This was a deck I originally created to accompany the article I wrote on Hank Ketchum. Since I hadn't played it that much, and I needed a deck for the Ranger 2020 tournament, I decided to use it there.
The deck also fit with my plan to try out how Hank works when combined with some of the new big dudes from recent PBE sets, bringing this deck to the Ranger event and Mason the Ranger to GenCon. The description of that deck mentions some of the similarities between the decks. Compared to the Mason deck, this one has more dudes and deeds, being built on a 16-16-SF structure.

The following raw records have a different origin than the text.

Sn$_{3}$PbS$_{2}$Se$_{2}$, atomically thin sheet by HSE (remark: doubtful) => electron affinity 2.73 eV
PtSe2, sheet by HSE06@PBE => electron affinity 4.16 eV
ordered Sn$_{0.5}$Ge$_{0.5}$Sb$_{2}$Te$_{4}$, atomically thin sheet, uniaxial ε = +2% along the shortest lattice translation by GGA-PBEsol => electron affinity 4.38 eV
ordered Sn$_{0.5}$Ge$_{0.5}$S, atomically thin sheet by rev-vdW-DF2 => electron affinity 4.01 eV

formula	symmetry	case	method	lowest ω_opt(Γ) (< 0 if imaginary) [cm^-1]
MnCo2Ge	Fm-3m	-3% biaxial strain in the (001) plane	PET-OMat-S (machine-learned potential)	209.9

Simulation summary

| compound | space group | case | functional | result |
|---|---|---|---|---|
| Pb5Bi4Sn2Te13 | P-1 | temperature: 600, bands: hse06, carriers: electrons, doping: 19 | strained cells' stresses (r2SCAN) | P-wave modulus (AMSET input) 54 GPa |
| KAlTe₂ | No. 140 | - | r2SCAN+rVV10 | ρ 4.21 g/cm³; cohesive energy per atom 3.37 eV atom⁻¹ |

{"compound": "La2YLuO6", "space_group": "P21/c", "system": "neutral O vacancy (site 3 of 3), 40-atom cell", "method": "r2SCAN+D3(BJ)", "computed widest gap near the Fermi level [eV]": 2.962, "computed gap between filled and empty levels [eV]": 1.391}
Calculated properties

According to SevenNet-l3i5 (machine-learned potential), Co substituting for Ni (5-fold site) in La2Ni3IrGe4 (P-4m2) (1 in 12) has a substitution energy of 0.35 eV.
At the r²SCAN+rVV10 level, Bi substituting for Ta in Hf3TaMn4 (P4/mmm) (1 in 4) (remark: doubtful) shows a substitution energy of 1.50 eV.
According to r²SCAN, Cd replacing Sc (4-fold site) in CaMgSc4O8 (R3m, No. 160) (1/16 substitution) has a substitution energy of 7.87 eV.
At the GGA-PBEsol level, N substituting for O in CuRh2O4 (Fd-3m) (1 in 16) (remark: doubtful: the cell isn't fully relaxed) shows a substitution energy of 2.01 eV.
According to LDA, Ge replacing As (site 1 of 2) in Ga4As3Sb (Pmm2, No. 25) (1/12 substitution) (remark: doubtful: it includes the strain energy of another functional's geometry) has a substitution energy of 0.82 eV.
At the GGA-PBEsol level, Pt substituting for Cu in Ba2IrCu (R3m) (1 in 7) shows a substitution energy of -0.89 eV.
At the GGA-PBEsol level, C replacing O (site 2 of 4) in alpha-Cu3V2O8 (P-1, No. 2) (1/16 substitution) (remark: doubtful) shows a substitution energy of 3.56 eV.
According to GGA-PBEsol, Ti replacing Mg in trirutile-type MgBi2O6 (1/4 substitution) has a substitution energy of -2.98 eV.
{"compound": "GaV5Ge2", "space_group": "I4/mcm", "method": "SOGGA", "density of states within about 0.4 eV of the Fermi energy [states/eV per atom]": 0.846}
{"compound": "Ga2Ba5Sb", "space_group": "Fmmm", "method": "r2SCAN", "density of states within about 0.4 eV of the Fermi energy [states/eV per atom]": 0.859}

SeOBr2 (space group P-1)
functional: r²SCAN
net magnetization: 0.0 μB per atom

CaSbTe (space group P4/nmm)
functional: r²SCAN
net magnetization: 0.0 μB per atom

BaMnRuH6 (space group Fdd2)
functional: r²SCAN
volume per atom: 12 A^3/atom

Chevrel phase InMo6S8
functional: r²SCAN
volume per atom: 19 A^3/atom

NiAl3O6 (space group P1)
functional: r2SCAN+U
shear modulus μ: 131 GPa
Young's modulus: 333 GPa

TaO2F (space group P4/mmm)
functional: r²SCAN
formation energy: -3.1 eV per atom

SiIF5 (space group Cm)
functional: r2SCAN+rVV10
formation energy: -2.6 eV per atom

NaF3 (space group C2/m)
functional: HSE
computed VBM–CBM gap: 3.4 eV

When TiMo3 in P21/m is calculated with r2SCAN, the Re ε_r at 633 nm wavelength is -2.8 and the imaginary part of the dielectric function at 633 nm is 31.
When SrCu10In in Pmmm is calculated with r2SCAN, the Re ε_r at 633 nm wavelength is -12 and the imaginary part of the dielectric function at 633 nm is 13.
We ran r2SCAN on ZrNb2Tc3 in P4/mmm and found that its Re ε_r at 633 nm wavelength is 22 and its imaginary part of the dielectric function at 633 nm is 47.
When Ca2Y2Pd3 in R-3m is calculated with r2SCAN, the Re ε_r at 633 nm wavelength is -8.0 and the imaginary part of the dielectric function at 633 nm is 13.
When CaZrPt in P4/nmm is calculated with r2SCAN, the Re ε_r at 633 nm wavelength is 1.7 and the imaginary part of the dielectric function at 633 nm is 17.
We ran r2SCAN on Ca5MgCu in P4/mmm and found that its Re ε_r at 633 nm wavelength is -11 and its imaginary part of the dielectric function at 633 nm is 6.3.
When Mg4ZnGa2 in R-3m is calculated with r2SCAN, the Re ε_r at 633 nm wavelength is -23 and the imaginary part of the dielectric function at 633 nm is 47.
We ran r2SCAN on Pd3Cu2Zn in P4/mmm and found that its Re ε_r at 633 nm wavelength is -9.1 and its imaginary part of the dielectric function at 633 nm is 19.
When Mg3PdBi in P21/m is calculated with r2SCAN, the Re ε_r at 633 nm wavelength is 0.71 and the imaginary part of the dielectric function at 633 nm is 25.
When TiCuGa in Imma is calculated with r2SCAN, the Re ε_r at 633 nm wavelength is -2.2 and the imaginary part of the dielectric function at 633 nm is 17.
When CaPd3In2 in P63/mmc is calculated with r2SCAN, the Re ε_r at 633 nm wavelength is -9.0 and the imaginary part of the dielectric function at 633 nm is 7.1.
We ran r2SCAN on Y4MgAgAl2 in R-3m and found that its Re ε_r at 633 nm wavelength is -0.69 and its imaginary part of the dielectric function at 633 nm is 21.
{"formula": "amorphous indium gallium zinc oxide with an atomic ratio of In:Ga:Zn = 1:3:2", "case": "metal atom (of those within 4 Å) whose 1s level changes most at an O vacancy (charge +2)", "xc": "LAK ΔSCF on r2SCAN geometries", "remark": "not checked against measurements; a learned potential made the glass; most sites include a lasting rearrangement of the glass", "1σ spread of the Zn 2p core-level binding-energy shift over 9 sites where that atom is Zn [eV]": 0.62}
{"formula": "a-InGaZnO₄ model prepared by cooling at 270 K/ps", "case": "metal with a share of the trapped electrons at an O vacancy holding one H (charge -1; with two electrons trapped on metals)", "xc": "r2SCAN ΔSCF", "remark": "not checked against measurements; a learned potential made the glass; most sites may ionize in a larger cell; most sites include a lasting rearrangement of the glass; most sites are probably less stable than at charge +1", "1σ spread of the Zn 2p core-level binding-energy shift over 9 sites where that atom is Zn [eV]": 0.30}
{"formula": "amorphous indium gallium zinc oxide with an atomic ratio of In:Ga:Zn = 1:1:4", "case": "metal atom (of those within 4 Å) whose 1s level changes most at interstitial H (charge +1)", "xc": "LAK ΔSCF on r2SCAN geometries", "remark": "not checked against measurements; a learned potential made the glass; some sites include a lasting rearrangement of the glass", "1σ spread of the Zn 2p core-level binding-energy shift over 8 sites where that atom is Zn [eV]": 0.44}
{"formula": "amorphous indium gallium zinc oxide with an atomic ratio of In:Ga:Zn = 1:1:2", "case": "metal with a share of the trapped electrons at interstitial H (charge -1; with two electrons trapped on metals)", "xc": "r2SCAN ΔSCF", "remark": "not checked against measurements; a learned potential made the glass; some sites may ionize in a larger cell; some sites include a lasting rearrangement of the glass; most sites are probably less stable than at charge +1", "1σ spread of the Zn 2p core-level binding-energy shift over 8 sites where that atom is Zn [eV]": 0.20}
{"formula": "amorphous ternary oxide containing indium and zinc in a mole ratio of 1 to 3", "case": "nearest metal to an H on metal at interstitial H (charge -1)", "xc": "HSE06 ΔSCF on r2SCAN geometries", "remark": "not checked against measurements; a learned potential made the glass; some sites include a lasting rearrangement of the glass; most sites probably have a lower form", "1σ spread of the Zn 2p core-level binding-energy shift over 15 sites where that atom is Zn [eV]": 0.21}
{"formula": "amorphous In-Zn oxide (In:Zn = 1:5)", "case": "nearest metal to an H on metal at an O vacancy holding one H (charge +1)", "xc": "HSE06 ΔSCF on r2SCAN geometries", "remark": "not checked against measurements; a learned potential made the glass; some sites include a lasting rearrangement of the glass", "1σ spread of the Zn 2p core-level binding-energy shift over 5 sites where that atom is Zn [eV]": 0.18}
{"formula": "amorphous In-Ga-Zn oxide (In:Ga:Zn = 3:1:2)", "case": "metal atom (of those within 4 Å) whose 1s level changes most at interstitial H (charge +1)", "xc": "LAK ΔSCF on r2SCAN geometries", "remark": "not checked against measurements; a learned potential made the glass; some sites include a lasting rearrangement of the glass", "1σ spread of the Zn 2p core-level binding-energy shift over 6 sites where that atom is Zn [eV]": 0.44}
{"formula": "amorphous indium gallium zinc oxide with an atomic ratio of In:Ga:Zn = 4:2:3", "case": "metal atom (of those within 4 Å) whose 1s level changes most at an O vacancy (charge +2)", "xc": "HSE06 ΔSCF on r2SCAN geometries", "remark": "not checked against measurements; a learned potential made the glass; some sites aren't minima in HSE06; some sites include a lasting rearrangement of the glass", "1σ spread of the Zn 2p core-level binding-energy shift over 11 sites where that atom is Zn [eV]": 0.39}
B3LYP gives PtTe (space group R-3m, no. 166) a lattice constant a of 4.037 Å and a lattice constant c of 21.455 Å. When it is measured, a = 3.963, c = 19.983 Å (ZrCl type, monoclinic structure described in idealised rhombohedral symmetry, hexagonal axes).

According to r²SCAN, tetragonal La2AuSn8 (space group #123) has a real part of the dielectric function at 633 nm of -21 and an Im(ε) at 633 nm of 22. At the HSE level, Ba3Sr3As2P4 (space group P-62m) shows a computed Eg^dir of 1.61 eV and a computed band gap including spin-orbit coupling of 1.01 eV. At the r²SCAN level, KSbB2O6 (space group Cc) shows a me* of 0.65 m_e. According to r²SCAN+rVV10, monoclinic C6H5Cl2NaO4S (space group #14) has a hole effective mass along b of 6.4 m_e and a c-axis hole effective mass of 8.5 m_e.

First-principles data

formula  symmetry  system  theory  structural energy difference relative to the P4mm form [meV/atom]
cubic lead titanate  Pm-3m, #221  initialized in Pm-3m symmetry  GGA-PBE  41.23
orthorhombic strontium titanate  Amm2, #38  -  PBE+SOC  -0.24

| crystal | space group | theory | energy of formation [eV per atom] |
|---|---|---|---|
| Rb6CoGe2O8 | P-1, no. 2 | PBE+U | -1.91 |
| In2TeP | Imma, no. 74 | r2SCAN | -0.12 |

DFT results

crystal & space group & method & computed band gap [eV] \\
\hline
LiY12Co6 & #204 & r2SCAN & 0.00 \\
PbP2S6 & #146 & HSE06 & 1.04 \\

| compound | space group | case | theory | remark | result |
|---|---|---|---|---|---|
| orthorhombic NaMgVO4 | Pnma | - | r2SCAN | - | density 3.19 g/cm³; formation energy with respect to competing phases 3 meV atom⁻¹; energy of cohesion 5.35 eV/atom |
| Ca5Sb3F | Pnma | interstitial H | the study of a defect (r2SCAN, against HSE06's band edges) | - | defect formation enthalpy at mid-gap EF under the growth conditions most favourable to the defect 1.23 eV; H⁺ interstitial formation energy at the valence band edge 0.74 eV |
| tetragonal CaZnSe2 | P-4m2 | - | r2SCAN+rVV10 | - | E_form -1.19 eV/atom |
| Ac2RuIn | Pmmn | no spin | r2SCAN+rVV10 | - | E_form -0.32 eV/atom |
| tetragonal Ti5SbTe2 | I4/mcm | - | r2SCAN | - | magnetic moment 0.00 Bohr magnetons per atom |
| cubic OsBe | Pm-3m | - | r2SCAN | - | density 15.29 g/cm³; energy of cohesion 5.97 eV/atom; D(EF) 0.71 per eV per atom |
| tetragonal Rh4Ir2AsP2 (001) surface | I4mm | - | RPBE | - | RPBE adsorption energy of N 0.18 eV; RPBE adsorption energy of O 1.18 eV; RPBE adsorption energy of N relative to that of O -1.00 eV |
| germanium containing 10^19.92 gallium atoms per cm³, grown in a 10^−1 bar hydrogen atmosphere at 720 °C and then heat-treated at 300 °C | - | - | VASP (PBEsol with hybrid band edges) | in holes, at the solubility limit | base-10 logarithm of the doping limit per cm³ 20.51 |
| tetragonal TlCuF3 | I4/mcm | - | r2SCAN | - | largest atomic magnetic moment 0.72 μB; volume magnetization μ0M 0.00 T; lowest energy among non-FM spin configurations, referenced to FM -60 meV per magnetic atom |
| trigonal Ba2Th3Ge4 | P-3m1 | - | r2SCAN | - | density 6.60 g/cm³; formation energy with respect to competing phases 132 meV atom⁻¹; energy of cohesion 4.84 eV/atom; D(EF) 0.61 per eV per atom |
| tetragonal PtCdSi | P4/nmm | - | r2SCAN | - | density 10.04 g/cm³; formation energy with respect to competing phases -14 meV atom⁻¹; energy of cohesion 4.28 eV/atom; D(EF) 0.33 per eV per atom |
| cubic RbBaPt4 (110) surface | F-43m | - | r2SCAN+rVV10 | - | E_surf 1.27 J/m² |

First-principles data

At the PBE level, B2 FeCo (#221) (remark: doubtful) shows a density of electronic states g(E) within roughly 0.2 eV on either side of the Fermi level of 0.719 states/eV per atom. According to PBE+D3(BJ), VPtS₂Se₂ (#10) has an E_f of -0.5 eV/atom. At the PBE+D3(BJ) level, hexagonal lanthanum oxide (#164) ((0001)-plane biaxial strain: +2.25%) shows an E(ε) − E(0) of 11.26 meV per atom and an average in-plane stress (tensile positive) of 4.747 GPa. According to LDA (VWN), Ru₂PtAg (#156) has a density of electronic states g(E) within roughly 0.4 eV on either side of the Fermi level of 0.705 states/eV per atom. According to PBEsol, a sheet of PtO2 (+0.8% biaxial strain in its plane) has an E(ε) − E(0) of 1.742 meV per atom and a mean in-plane stress (σ_xx + σ_yy)/2 (negative in compression) of 1.433 N/m. At the PBE+D3(BJ) level, VSSe (#186) shows a density of electronic states g(E) within roughly 0.2 eV on either side of the Fermi level of 0.425 states/eV per atom, a spin polarization near the Fermi level of -33.65 % and a maximum site-projected spin moment of 0.753 μ_B. According to PET-MAD-S 1.6 (machine-learned potential), a two-dimensional structure of Ta₂Se₃S (remark: without LO-TO splitting) has a top zone-centre optical mode of 335 cm-1. At the LDA level, LuAuGe (#186) shows an E_f of -0.8 eV/atom. According to PET-OMAD-S (machine-learned potential), CsSn₂Br₅ (#140) has a cell volume per atom of 33 Å3/atom. In experiments on CsSn2Br5 (I4/mcm), the volume is 34.36 Å³/atom (diffraction). At the r2SCAN level, CsKH₆SnO₆ (#146) ((0001)-plane biaxial strain: +3%) shows a cell volume per atom of 12 Å3/atom. At the SevenNet-0 (machine-learned potential) level, lithium tetrafluoroaluminate (#166) (remark: without LO-TO splitting) shows a top zone-centre optical mode of 709 cm-1. At the RPBE level, strontium zirconium selenide (#194) (remark: doubtful) shows a density of electronic states g(E) within roughly 0.2 eV on either side of the Fermi level of 0.182 states/eV per atom. According to PBE, double perovskite strontium gallium tantalate (#225) (remark: doubtful) has a directionally averaged hole effective mass (harmonic mean) of 1.203 mₑ. According to PBE, TiZrCu (#107) has a cell volume per atom of 18 Å3/atom. At the LDA level, La₂GaInO₆ (#123) shows a frequency of the lowest Γ-point optical mode (negative values denote imaginary frequencies) of -180.4 cm-1. According to PET-MAD-S 1.6 (machine-learned potential), CuPt-ordered InGaSb₂ has an E_f of -0.2 eV/atom. At the optB88-vdW level, ScV₂N₂Br (#187) (+3% uniaxial strain parallel to [11̄00]) shows a density of electronic states g(E) within roughly 0.2 eV on either side of the Fermi level of 0.833 states/eV per atom, an E(ε) − E(0) of 8.330 meV per atom and a uniaxial tensile stress (negative in compression) of 6.590 GPa. At the PET-OMat-S (machine-learned potential) level, MnCoSeTe (#156) (+1% uniaxial strain parallel to [0001]) shows a cell volume per atom of 18 Å3/atom. According to LDA, GaY₂BN₄ (#156) has a CBM effective mass of 0.16 mₑ. According to PBE0, hexagonal gadolinium oxide (#164) has a computed VBM–CBM gap of 6.2 eV. As measured, Gd2O3 (Ia-3) has a band gap of 5.4 eV (at an unstated temperature). At the PBE+D3(BJ) level, WMoSe3Te (P3m1) (-1.2% biaxial strain in the (0001) plane) shows a CBM effective mass of 0.51 mₑ. According to r2SCAN, a two-dimensional structure of YSnSbS₄ (constrained to the ScSnSbS₄ lattice) has a directionally averaged hole effective mass (harmonic mean) of 0.351 mₑ. According to r2SCAN, RuPdIrSi6 (P3m1) has a density of electronic states g(E) within roughly 0.2 eV on either side of the Fermi level of 0.324 states/eV per atom. At the LDA level, Sc₅Al₃N₈ (#166) shows a computed VBM–CBM gap of 0.3 eV.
DFT results

Crystal & Symmetry & Case & Functional & Remark & Result \\
\hline
lithium lanthanum germanide LiLaGe$_2$ & Pnma, no. 62 & - & r2SCAN & - & Drude plasma frequency in the a direction 1.7 eV; plasma energy ħω_p in the b direction 2.6 eV; plasma energy along the c axis 1.5 eV \\
Li16Ta2ON8 & R-3 & - & r2SCAN & - & root-mean-square displacement of lithium along the c axis at 298 K 0.107 angstrom; rms vibrational amplitude of lithium in a direction perpendicular to c at 298 K 0.107 angstrom; root-mean-square displacement of tantalum along the c axis at 298 K 0.058 angstrom; rms vibrational amplitude of tantalum in a direction perpendicular to c at 298 K 0.055 angstrom; root-mean-square displacement of oxygen along the c axis at 298 K 0.075 angstrom; rms vibrational amplitude of oxygen in a direction perpendicular to c at 298 K 0.078 angstrom \\
BaBiO2Cl & Cmcm & at 600 K & r2SCAN & - & κ-weighted median phonon group velocity for transport along the least conductive direction 1.3 km s⁻¹; median relaxation time τ of the heat carriers in the most thermally resistive direction 10 ps \\
potassium tin bromide K$_6$SnBr$_8$ & R$\bar{3}$, no. 148 & - & r2SCAN+rVV10 & - & root-mean-square displacement of potassium along the c axis at 298 K 0.167 angstrom; rms vibrational amplitude of potassium in a direction perpendicular to c at 298 K 0.177 angstrom; root-mean-square displacement of tin along the c axis at 298 K 0.146 angstrom; rms vibrational amplitude of tin in a direction perpendicular to c at 298 K 0.145 angstrom; root-mean-square displacement of bromine along the c axis at 298 K 0.176 angstrom; rms vibrational amplitude of bromine in a direction perpendicular to c at 298 K 0.168 angstrom \\
CuAu-ordered GaAs$_{0.5}$P$_{0.5}$ & P$\bar{4}$m2, no. 115 & - & r2SCAN & - & maximum Pockels coefficient r$_{max}$ 2.03 pm/V; (n³r)_max 67.2 pm/V; maximum electro-optic figure of merit n³r/ε (ε along the field) 5.44 pm/V \\
zirconium platinum silicide ZrPtSi & Pnma, no. 62 & - & r2SCAN+SOC & The undoped crystal's own electrons and holes change the coefficient by 10 μV/K or more up to 10²¹ per cm³ at 300 K, up to 10²¹ at 600 K and up to 10²¹ at 900 K, and the second set's often at heavier doping and lower temperature too. Those values, of which some even have their sign reversed, hang on the overlap, and on giving electrons and holes the same relaxation time. HSE06 gives these bands no gap & intrinsic S at T = 300 K (DOS scattering model) -37 μV/K; intrinsic S at T = 600 K (DOS scattering model) -46 μV/K; intrinsic S at T = 900 K (DOS scattering model) -41 μV/K \\
AsSeI & P2$_1$/c, no. 14 & negative charge carriers (e⁻) & r2SCAN+SOC & - & thermoelectric power at 600 K and a carrier density of 1e+18 cm⁻³ -630 μV/K; thermoelectric power at 600 K and a carrier density of 1e+19 cm⁻³ -433 μV/K; thermoelectric power at 600 K and a carrier density of 1e+20 cm⁻³ -244 μV/K; thermoelectric power at 600 K and a carrier density of 1e+21 cm⁻³ -91 μV/K \\
strontium platinum ruthenium oxide Sr$_2$PtRuO$_6$ & C2/m, no. 12 & at a temperature of 300 K & r2SCAN & - & phonon frequency at 50% of cumulative κ$_{lat}$ (grain size 100 nm) 68 cm^-1; phonon frequency at 90% of cumulative κ$_{lat}$ (grain size 100 nm) 189 cm^-1 \\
| compound | method | split-off energy of the valence edge in r2SCAN [eV] | spin splitting at the valence edge in r2SCAN [meV] | spin splitting at the conduction edge in r2SCAN [meV] | valley splitting of the valence edge in r2SCAN [meV] |
|---|---|---|---|---|---|
| half-Heusler RhScTe | r2SCAN with spin-orbit coupling | 0.243 | 0.000 | 0.000 | 0.000 |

The tournament games, as far as I recall, went as follows:
Game One vs. LastWalter, The Spiritual Society
As best I remember, we built a bit of town, then I used the Desolation Row job to get Johnny home after chasing an opposing dude of my deed. However, the deed was then squatted again and, with my Hustings occupied as well, I was worried that if I booted Makaio, my last mobile dude, my opponent would play another deed to seal the win. So, instead, I sent Makaio to fight, backed up by a Sun in Yer Eyes and a hand full of Cheatin' Resolutions. He survived the first round, but then fell hard, meaning I lost the game pretty early, based on my fear of a CP on a deed that actually wasn't there.
Game Two vs. shekky ducky, Desolation Row
We spent a few days building the town, placing bounty on our dudes and my opponent placed some CP on Allie. I also got hit by both a Fool Me Once... and an Inner Struggle. My goal of getting Johnny wanted was slowed by my opponent squatting at my B & B Attorneys - since shekky ducky wasn't really playing deeds of his own, he spent a lot of time squatting on mine. Finally, the game ended in a day with a lot of skirmishing around town. First, Johnny went to one of my deeds to evict Fred Aims, only to be Pistol Whiped home. Then Ramiro Mendoza showed up in my home to Kidnap Johnny, but my whole gang managed to send him off to the discard. After this, I was able to move a couple of dudes to Town Square to eliminate a booted Allie, then continue to my own deed, to take care of Fred as well. At this point, my opponent only had Lawrence left, so he conceded the game.
Game Three vs. DrCthulhu, 108 Gracious Gifts
This game was recorded, and has been uploaded to YouTube. Long story short, the town grew pretty quikly, and being unable to hire any new dudes, my Outlaws lost any chance of controlling it.
Game Four vs. Deputy Way, Oddities of Nature w/Hank Ketchum
This game was short and brutal. On the first day, I ran the DesRow job with Johnny, then left a dude booted by OoN in Town Square while Frank Stillwell went to squat at an opposing deed. This meant The Harvester saw an opportunity to eliminate my dude. But with a The Stakes Just Rose and two Faster on the Draw in hand, I was able turn the fight around, causing 5 casualties - just enough that The Harvester had to leave play even though The Brute was there. Soon after this, I was able to force Karl Odett into a fight as well, and a Bottom Dealin' to punish his cheating ways sealed the game in my favor.
Game Five vs. Blargg, Office of Ancestral Affairs w/Doc Holliday
Early in this game, Blargg sent most of his gang to fight Johnny in Town Square, only to be reminded that this Outlaw prevents anyone but the shooter from contributing. Doc Holliday saved the day, allowing him to still bring a decent amount of stud, but Johnny still prevailed, causing some losses. After this, I think I got a couple of extra dudes and deeds in play, and the First Peoples scattered a bit - I was able to pick them of in small groups, and in the énd I won the game.
With three wins and two losses, I ended up in 12th place, but at least I was able to take the spot as top Outlaw, out of seven players representing the faction (where five of us where playing Desolation Row).
My conclusion to this experiment of using Hank: He's really good at supporting some of these strong solo dudes. The truth is, I rarely used him to save my dude, but having him meant I felt a lot safer getting into fights. That one casualty reduction means you can go from requiring a win by one hand rank to keep your dude in play, to still being around even if you lose by one rank. Sure, a sidekick can do that as well, but apart from a certain underpriced mule, that's a far more expensive option. Hank makes it more feasible to build your deck around a single aggressive dude.